The Contra Costa Times reveals that the network, owned by Harold Camping, spent $5 million on billboards to tell the world that Judgement Day was coming on May 21, 2011. Matt Tuter, a former employee revealed to the paper that there were plans to get skywriting planes to get the message out, but he cancelled those, as he knew that the company was spending money as if Camping’s prediction was really goign to come true. Of course, it didn’t.
Documents acquired by the Contra Costa Times show that the company has had to shed its three biggest money-making radio stations and that its net assets fell to $29.2 million by 2011, even though donations from the previous five years totaled $85.2 million. By the end of that year, it had just $282,880 cash on hand and last year, it was forced to take out a $30 million loan to stay afloat.

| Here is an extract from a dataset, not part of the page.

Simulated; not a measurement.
{"formula": "K2Ge(IO3)6", "space_group": "R-3", "property": "elastic stiffness", "method": {"name": "r²SCAN, from the stresses under strains of about 1% with the atoms relaxed, at 0 K", "program": "dft", "known_error": "In our tests of r²SCAN on semiconductors and insulators without moments, the bulk modulus was typically 6% from the measured one (167 crystals), and the shear modulus 4%, mostly too high (57)."}, "notes": ["The constants are the independent ones, in Voigt's notation, with x along a and y in the plane of a and b.", "The first three moduli are a polycrystal's, as Hill's means of Reuss's and Voigt's bounds, and they give the sound speeds and the Debye temperature. The hydrostatic bulk modulus is a single crystal's, in the limit of zero pressure. The minimum conductivity is Cahill's estimate of what vibrations alone would carry in the same solid fully disordered, at high temperature, and isn't the crystal's.", "An elastically stable crystal can still have unstable vibrations.", "The values leave out spin–orbit coupling.", "The remaining notes are on the crystal's structure and ground state.", "The gap in r²SCAN is typically 20 to 30% too narrow, by our tests."], "values": {"bulk_modulus_GPa": 29.7, "shear_modulus_GPa": 21.8, "young_modulus_GPa": 52.5, "poisson_ratio": 0.21, "elastically_stable": true, "elastic_constants_GPa": {"C11": 66.4, "C12": 25.8, "C13": 8.0, "C33": 55.7, "C44": 22.6, "C14": 3.6, "C15": 5.3}, "density_g_per_cm3": 4.86, "hydrostatic_bulk_modulus_GPa": 29.1, "bulk_modulus_bounds_GPa": [29.1, 30.2], "shear_modulus_bounds_GPa": [20.7, 22.9], "universal_anisotropy_index": 0.57, "bulk_over_shear_modulus": 1.36, "young_moduli_along_x_y_z_GPa": [52.4, 52.4, 54.3], "linear_compressibilities_along_x_y_z_per_TPa": [9.53, 9.53, 15.2], "longitudinal_sound_speed_km_per_s": 3.48, "transverse_sound_speed_km_per_s": 2.12, "mean_sound_speed_km_per_s": 2.34, "debye_temperature_K": 281, "minimum_lattice_thermal_conductivity_W_per_m_K": 0.7}, "structure": {"cell": {"a": 11.167, "c": 11.394}, "sites": [["K", "6c", 0, 0, 0.3244], ["Ge", "3a", 0, 0, 0], ["I", "18f", 0.0208, 0.4104, 0.7742], ["O", "18f", 0.0532, 0.5716, 0.3611], ["O", "18f", 0.0641, 0.5362, 0.1205], ["O", "18f", 0.0794, 0.1556, 0.1013]], "relaxed_in": "r²SCAN", "starting_structure": "a measured one from the Crystallography Open Database"}, "ground_state": {"method": "r²SCAN", "program": "dft", "energy_above_hull_meV_per_atom": 0, "magnetic_order": "none"}, "run_times": {"this_property": ["r²SCAN relaxation in a fixed cell for the elastic constants, 5 runs (27 atoms, 54 k-points): from 15 s (4 steps) to 52 s (7 steps) on 16 vCPUs (AMD EPYC), summing to 3.1 min."]}}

Tuter, a former employee who was fired, says that selling the three stations is almost a final nail in the coffin. “I believe they are killing it off,” he told the paper.
UPI notes that Tom Evans, a board member, said that the financial problems are being overstated. Evans said that the bad economy is to blame.
“Sufficient funds were in the bank and, thankfully, we didn't spend everything on May 21, 2011,” Evans told the Contra Costa Times. “But it did force us to make quick changes.”
Camping is now 91. In 2011, he became obsessed with predicting judgement day, but couldn’t predict a stroke. After May 21 passed and the world was still here, he famously said he miscalculated and rescheduled it for October 21, 2011.